Weighted sieves with switching

TL;DR

This paper explores the use of weighted sieves with switching principles to detect numbers with few prime factors, improving results in Diophantine approximation involving primes and almost primes.

Contribution

It introduces how different sieve weights function in symmetric two-variable problems, enhancing detection of primes paired with almost primes, and improves existing bounds in related problems.

Findings

Improved bounds for Diophantine approximation with primes and almost primes.

Enhanced understanding of sieve weights in symmetric two-variable problems.
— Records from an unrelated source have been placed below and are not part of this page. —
We ran optB88-vdW//r2SCAN+rVV10 on (cyclopentadienyl)tris(dimethylamido)hafnium adsorbed on a full inhibitor layer of 2,2,6,6-tetramethyl-3,5-heptanedione (enol) (bound by Hthd → C11H19O2* + ½ H2; 1.9 per nm²) on bare Ru(0001) (1.57 nm² cell) (remark: not checked against measurements) and found that its energy of molecular adsorption, with negative values meaning bound is -0.88 eV. We ran rev-vdW-DF2//r2SCAN+rVV10 on bis(acetylacetonato)dioxomolybdenum adsorbed on a full inhibitor layer of acetic acid (bound by AcOH + NH2* → C2H3O2* + NH3; 4.3 per nm²), less one molecule per cell, on amorphous Si$_3$N$_4$ with surface densities of 4.3 NH$_2$ and 4.3 NH per nm² (1.16 nm² supercell) (remark: not checked against measurements; crowded by its periodic images; one patch of a glass that a learned potential made; the slab has a lower form) and found that its energy of molecular adsorption, with negative values meaning bound is -0.89 eV. We ran optB88-vdW//r2SCAN+rVV10 on BCl3 adsorbed on amorphous SiO2 with 4.1 OH per nm² (1.45 nm² cell) (remark: not checked against measurements; one patch of a glass that a learned potential made; the slab has a lower form) and found that its energy of molecular adsorption, with negative values meaning bound is -0.78 eV. We ran rev-vdW-DF2//r2SCAN+rVV10 on bis(2,4-dimethylpentadienyl)ruthenium adsorbed on a-Ta$_2$O$_5$ with a surface OH coverage of 4.7 per nm² (1.27 nm² supercell) (remark: not checked against measurements; one patch of a glass that a learned potential made; the slab has a lower form) and found that its energy of molecular adsorption, with negative values meaning bound is -1.12 eV. When tetrakis(tert-butoxo)hafnium adsorbed on a full inhibitor layer of trimethoxy(propyl)silane (bound by Si(nPr)(OMe)3 → SiC5H13O2* + CH2O* + ½ H2; 2.0 per nm²) on bare W(110) (1.48 nm² cell) is calculated with optB88-vdW//r2SCAN+rVV10 (remark: not checked against measurements), the energy of molecular adsorption, with negative values meaning bound is -1.41 eV. We ran r2SCAN+rVV10 on (dimethylamino)trimethylsilane adsorbed on bare Mo(110) surface (1.12 nm² supercell) and found that its energy of molecular adsorption, with negative values meaning bound is -1.33 eV. When (cyclopentadienyl)tris(dimethylamido)hafnium adsorbed on a full inhibitor layer of acetic acid (bound by AcOH + OH* → C2H3O2* + H2O; 6.7 per nm²), less one molecule per cell, on a-HfO$_2$ with a surface OH coverage of 6.7 per nm² (1.19 nm² supercell) is calculated with rev-vdW-DF2//r2SCAN+rVV10 (remark: not checked against measurements; a better pose may have been missed; one patch of a glass that a learned potential made), the energy of molecular adsorption, with negative values meaning bound is -0.70 eV. When MoCl5 adsorbed on a full inhibitor layer of methanethiol (bound by MeSH → CH3S* + ½ H2; 6.2 per nm²), less one molecule per cell, on pristine TiN(100) (1.78 nm² supercell) is calculated with rev-vdW-DF2//r2SCAN+rVV10 (remark: not checked against measurements; it binds more strongly between the inhibitors; its electronic state is in doubt; the adsorbed precursor is ionized, so this holds only at about one per cell), the energy of molecular adsorption, with negative values meaning bound is -1.13 eV. When acetylacetone (enol) adsorbed on Si(100)-(2×1), with one H on each dimer atom (1.18 nm² cell) is calculated with HSE06-D3(BJ)//r2SCAN+rVV10 (remark: not checked against measurements), the energy of molecular adsorption, with negative values meaning bound is -0.43 eV. When tricarbonyl(cycloheptatriene)molybdenum adsorbed on a full inhibitor layer of butylphosphonic acid (bound by BuPO3H2 + OH* → PC4H10O3* + H2O; 5.4 per nm²), less one molecule per cell, on a-Al$_2$O$_3$ with a surface OH coverage of 7.2 per nm² (1.11 nm² supercell) is calculated with ωB97M-V//r2SCAN+rVV10 (remark: not checked against measurements; one patch of a glass that a learned potential made; the reference layer relaxed to a lower form; the slab has a lower form), the energy of molecular adsorption, with negative values meaning bound is -0.87 eV. We ran rev-vdW-DF2//r2SCAN+rVV10 on Mo(CO)6 adsorbed on 4H-SiC(0001):H (one Si–H bond per topmost Si) (0.98 nm² supercell) (remark: not checked against measurements; on the hexagonally stacked one of this polytype's two terraces) and found that its energy of molecular adsorption, with negative values meaning bound is -0.26 eV. We ran rev-vdW-DF2//r2SCAN+rVV10 on bis(ethylcyclopentadienyl)ruthenium adsorbed on a full inhibitor layer of aniline (bound by aniline + OH* → C6H6N* + H2O; 2.7 per nm²), less one molecule per cell, on a-TiO$_2$ with a surface OH coverage of 4.1 per nm² (1.46 nm² supercell) (remark: not checked against measurements; one patch of a glass that a learned potential made) and found that its energy of molecular adsorption, with negative values meaning bound is -1.01 eV. When bis(2,4-dimethylpentadienyl)ruthenium adsorbed on amorphous WO3 with 4.1 OH per nm² (a model of tungsten's native oxide) (1.46 nm² cell) is calculated with rev-vdW-DF2//r2SCAN+rVV10 (remark: not checked against measurements; one patch of a glass that a learned potential made), the energy of molecular adsorption, with negative values meaning bound is -1.02 eV. When HfCl4 adsorbed on a full inhibitor layer of aniline (bound by aniline + OH* → C6H6N* + H2O; 4.2 per nm²), less one molecule per cell, on Cu$_2$O(100) surface bearing 5.6 bridging OH groups per nm², representing the native oxide of copper (1.43 nm² supercell) is calculated with rev-vdW-DF2//r2SCAN+rVV10 (remark: not checked against measurements), the energy of molecular adsorption, with negative values meaning bound is -0.96 eV. We ran rev-vdW-DF2//r2SCAN+rVV10 on tetrakis(dimethylamido)hafnium adsorbed on bare CoSi2(111), ending in a Si-Co-Si trilayer (1.10 nm² cell) (remark: not checked against measurements) and found that its energy of molecular adsorption, with negative values meaning bound is -3.15 eV. When bis(cyclopentadienyl)ruthenium adsorbed on bare Cu(111) surface (0.88 nm² supercell) is calculated with r2SCAN+rVV10, the energy of molecular adsorption, with negative values meaning bound is -0.81 eV. When tricarbonyl(trimethylenemethane)ruthenium adsorbed on bare NiSi(010), in the setting Pnma, whose b is the shortest axis (1.13 nm² cell) is calculated with optB88-vdW//r2SCAN+rVV10 (remark: not checked against measurements; a lower, reacted state exists; the adsorbed molecule has a nearly broken bond; the slab has a lower form), the energy of molecular adsorption, with negative values meaning bound is -1.59 eV. We ran optB88-vdW//r2SCAN+rVV10 on MoOCl4 adsorbed on disordered RuO$_2$ layer on Ru(0001), with 3.8 OH per nm² (a model of ruthenium's native oxide) (1.57 nm² supercell) (remark: not checked against measurements; includes a rearrangement of the surface; its electronic state is in doubt; one patch of a glass that a learned potential made) and found that its energy of molecular adsorption, with negative values meaning bound is -2.04 eV. When MoO2Cl2 adsorbed on a full inhibitor layer of butylphosphonic acid (bound by BuPO3H2 + OH* → PC4H10O3* + H2O; 4.5 per nm²) on hydroxylated monoclinic ZrO2(-111), with 4.5 bridging OH per nm² (1.33 nm² cell) is calculated with r2SCAN+rVV10 (remark: not checked against measurements; the reference layer relaxed to a lower form), the energy of molecular adsorption, with negative values meaning bound is -0.52 eV.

tetragonal NiTa (space group P4/nmm, no. 129); vdW-DF2; theoretical energy gap: 0.00 eV
orthorhombic ZnBaCl4 (space group Pbcn, no. 60), (001)-oriented surface, 10.2 Å thick film; HSE06 hybrid DFT; theoretical energy gap: 6.20 eV
hexagonal In2ZnMg6 (space group P-62m, no. 189), (10-10)-oriented surface, 14.0 Å thick film; HSE06 hybrid DFT; theoretical energy gap: 0.00 eV
rhombohedral BaSiF6 (barium hexafluorosilicate) (space group R-3m, no. 166), (11-20)-oriented surface, 7.2 Å thick film; HSE06 hybrid DFT; theoretical energy gap: 9.17 eV
rhombohedral Ni6W7 (space group R-3m, no. 166), (10-11)-oriented surface, 8.1 Å thick film; HSE06 hybrid DFT; theoretical energy gap: 0.00 eV
hexagonal InAuZr (space group P-62m, no. 189), (10-10)-oriented surface, 18.7 Å thick film; r2SCAN meta-GGA; theoretical energy gap: 0.00 eV
K2MnHgCl6 (space group P-1); HSE06 hybrid DFT (remark: not the ground state; doubtful: the cells may differ in a second way, such as a distortion that only some of them made, so their differences needn't come from the stated change); theoretical energy gap: 2.53 eV
ZrIrP (space group P-62m), (10-10) surface, 22.1 Å film; r2SCAN meta-GGA; theoretical energy gap: 0.00 eV
orthorhombic KO (potassium peroxide) (space group Cmce, no. 64), (110)-oriented surface, 4.8 Å thick film; HSE06 hybrid DFT; theoretical energy gap: 2.26 eV
cubic AlCaF6 (space group Fm-3m, no. 225); r²SCAN-L; theoretical energy gap: 0.00 eV
orthorhombic CuSc2Y (space group Cmcm, no. 63), (110)-oriented surface, 4.2 Å thick film; mBEEF; theoretical energy gap: 0.00 eV
rhombohedral ordered GeSe0.5Te0.5 (space group R3m, no. 160), (11-20)-oriented surface, 8.2 Å thick film; HSE06 hybrid DFT; theoretical energy gap: 1.25 eV
orthorhombic Mo6Nb5Ta (space group Immm, no. 71), (001)-oriented surface, 13.5 Å thick film; vdW-DF3-opt1; theoretical energy gap: 0.00 eV
Au5Zn2Al2 (space group C2/m), (001) surface, 5.2 Å film; HSE06 hybrid DFT; theoretical energy gap: 0.00 eV
paramontroseite vanadium dioxide (space group Pnma, no. 62); LDA+U; theoretical energy gap: 0.00 eV [experimental value: VO2 (phase not stated): optical gap 0.6 eV (threshold of d-d transitions, semiconducting phase, optical absorption)]
tetragonal Na2KCsSeTe (space group P4mm, no. 99); HSE06 hybrid DFT; theoretical energy gap: 2.91 eV
UNI (space group P4/nmm); r²SCAN+D3(BJ) (remark: doubtful); theoretical energy gap: 0.00 eV
orthorhombic SnCo2Zr2 (space group Cmmm, no. 65), (110)-oriented surface, 3.7 Å thick film; DFT (PBEsol); theoretical energy gap: 0.00 eV
monoclinic AlGa4N3P2 (space group C2, no. 5), (100)-oriented surface, 3.8 Å thick film; vdW-DF3-opt2 (remark: doubtful: the gap is so narrow that the bands may be crossed or inverted); theoretical energy gap: 0.10 eV
monoclinic Al4CuPtSr2 (space group Pm, no. 6); HSE06 hybrid DFT; theoretical energy gap: 0.00 eV
orthorhombic HfEuS3 (space group Pnma, no. 62), (001)-oriented surface, 12.9 Å thick film; HSE06 hybrid DFT; theoretical energy gap: 1.34 eV
Hf3RuPd2, (110) film, about 9 Å thick, with Rh for the outermost Pd; HSE06 hybrid DFT; theoretical energy gap: 0.00 eV
monoclinic Al7Ga2W2 (space group C2/m, no. 12), (010)-oriented surface, 12.2 Å thick film; DFT (PBEsol); theoretical energy gap: 0.00 eV
WSi2C3 (space group I-4m2); rMS-RPBEl; theoretical energy gap: 0.00 eV
tetragonal TaGeSb (space group P4/nmm, no. 129), (100)-oriented surface, 9.3 Å thick film; r2SCAN meta-GGA; theoretical energy gap: 0.00 eV
rhombohedral CuAg2Co (space group R3m, no. 160), (11-20)-oriented surface, 5.4 Å thick film; PBEsol+DMFT; theoretical energy gap: 0.00 eV
La6NiSn2 (space group Fm-3m), (111) surface, 17.6 Å film; DFT-LDA; theoretical energy gap: 0.00 eV
SnHgSe2 (space group R3m); HSE06@PBE; theoretical energy gap: 0.56 eV
AlInSe2 (space group Cm); r²SCAN+D3(BJ); theoretical energy gap: 1.57 eV
NiAs-type titanium monoselenide, (11-20)-oriented surface, 10.1 Å thick film; HSE06 hybrid DFT; theoretical energy gap: 0.00 eV
orthorhombic W2Si (space group Fddd, no. 70), (010)-oriented surface, 8.4 Å thick film; DFT (PBEsol); theoretical energy gap: 0.00 eV
tetragonal AuPd3Fe2 (space group P4/mmm, no. 123), (110)-oriented surface, 5.8 Å thick film; DFT-LDA; theoretical energy gap: 0.00 eV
Calculated properties

1. W2Al2S7O in Imm2: AM05 formation energy -0.75 eV/atom
2. NbVSi in P4/nmm, #129: PBEsol bulk modulus 206 GPa
3. HgBi2 in P-3m1, #164: AM05 computed band gap 0.00 eV
4. Zr2Ta2Rh in I4/mmm, #139: r2SCAN density of states within about 0.2 eV of the Fermi level 0.952 states/eV per atom, Drude plasma energy (mean over directions) 4.528 eV, Drude plasma energy (in the basal plane) 5.143 eV, Drude plasma energy (along c) 2.934 eV, resistivity times mean free path, ρλ (mean over directions) 10.02 10⁻¹⁶ Ω m², resistivity times mean free path, ρλ (in the basal plane) 7.995 10⁻¹⁶ Ω m²
5. MgIn2HfO6 in R3: PBEsol elastic constant C44 65.90 GPa, highest zone-centre vibration of the computed cell 653.6 cm⁻¹, Poisson's ratio (Hill average) 0.311, longitudinal speed of sound in a polycrystal 5.875 km/s, transverse speed of sound in a polycrystal 3.074 km/s, elastic Debye temperature 446.4 K
6. Al8P5Sb3 in Pm, #6, (010) biaxial strain, ε = +2.25%: PBEsol (remark: without LO-TO splitting) highest zone-center phonon 422 cm-1
7. GaAlSb2 in P2_1/m, #11: r2SCAN computed band gap 0.31 eV
8. VNi2Sn in Fm-3m, #225, at the lattice parameters of NbNi2Sn: r2SCAN mean distance to the nearest neighbour 2.663 Å, mean distance from the V site to its 8 nearest neighbours 2.663 Å
9. Ca2LaNbO6 in R3, #146, under an applied pressure of 8 GPa: r2SCAN change in volume -5.874 %
10. Ba2Ag2IBr5 in Cm, #8: PBEsol formation energy -1.52 eV/atom
11. AgGa2BiTe2 in I-4m2, #119: LDA lowest optical phonon at the zone centre (negative if imaginary) 32.07 cm⁻¹
12. Al2TeSe4 in I4/m, -3% uniaxial strain along [110], other dimensions held: r2SCAN lowest optical phonon at the zone centre (negative if imaginary) 92.02 cm⁻¹, mean electronic relative permittivity 7.868, long-wavelength refractive index (mean over directions) 2.805
13. SC16 gallium monoarsenide: r2SCAN lattice constant a 6.961 Å, density 5.696 g/cm³, mean distance to the nearest neighbour 2.413 Å, shortest distance from As to its first shell of neighbours 2.413 Å, longest distance from As to its first shell of neighbours 2.512 Å [lab value: GaAs (cubic, F-43m): density 5.32 g/cm³ (298 K)]
14. Sr2Sc2O2S3 in C2/m, #12: MACE-MPA-0+D3(BJ) (machine-learned potential) formation energy -2.69 eV/atom
15. Ge3Si5 in P-4m2, #115, (110) biaxial strain, ε = +2.4%: PBEsol (remark: doubtful: the gap is so narrow that the bands may be crossed or inverted) computed band gap 0.07 eV
16. Cd3MgS3Te in P3m1, #156: HISS computed smallest direct gap 1.376 eV, hole mass (harmonic mean over directions) 0.351 m_e
17. Ru3Al in Fm-3m, #225: HSE06 computed band gap 0.00 eV
18. Mg2AgGaTe4 in I-42m, #121: PBEsol lowest optical phonon at the zone centre (negative if imaginary) 36.45 cm⁻¹
19. CsO in Cmce, +1.5% uniaxial strain along [010]: r2SCAN volume 26.4 Å³/atom [lab value: unstrained CsO (Immm): volume 26.11 Å³/atom (diffraction)]
20. Cs4ClBr3 in Pm-3m, #221: r2SCAN density 3.518 g/cm³, mean distance to the nearest neighbour 3.624 Å, lattice constant a 7.248 Å, mean distance from the Cs site to its 6 nearest neighbours 3.624 Å
21. RbMoSeO6 in P312, #149, uniaxial strain ε = +3% along [11-20]: r2SCAN density of states within about 0.2 eV of the Fermi level 0.189 states/eV per atom, energy relative to the unstrained cell 4.097 meV/atom, uniaxial stress, positive in tension 3.261 GPa
22. MgZn4SSe4 in R3m: PBEsol elastic constant C13 38.49 GPa, elastic constant C33 114.8 GPa, elastic constant C44 19.71 GPa, Poisson's ratio (Hill average) 0.325, longitudinal speed of sound in a polycrystal 4.520 km/s, transverse speed of sound in a polycrystal 2.304 km/s
23. Ti5MoCo4 in P4/mmm, #123: r2SCAN lowest optical phonon at the zone centre (negative if imaginary) 60.95 cm⁻¹
24. Zn6TiO8 in Fm-3m, #225: r²SCAN+D3(BJ) lowest optical phonon at the zone centre (negative if imaginary) 68.78 cm⁻¹, mean electronic relative permittivity 4.692, long-wavelength refractive index (mean over directions) 2.166, birefringence (extraordinary less ordinary index) 0.000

Demonstrated level of distribution at least 0.267 for certain prime pairs.

Abstract

Weighted sieves are used to detect numbers with at most $S$ prime factors with $S \in \mathbb{N}$ as small as possible. When one studies problems with two variables in somewhat symmetric roles (such as Chen primes, that is primes $p$ such that $p+2$ has at most two prime factors), one can utilize the switching principle. Here we discuss how different sieve weights work in such a situation, concentrating in particular on detecting a prime along with a product of at most three primes. As applications, we improve on the works of Yang and Harman concerning Diophantine approximation with a prime and an almost prime, and prove that, in general, one can find a pair $(p, P_3)$ when both the original and the switched problem have level of distribution at least $0.267$.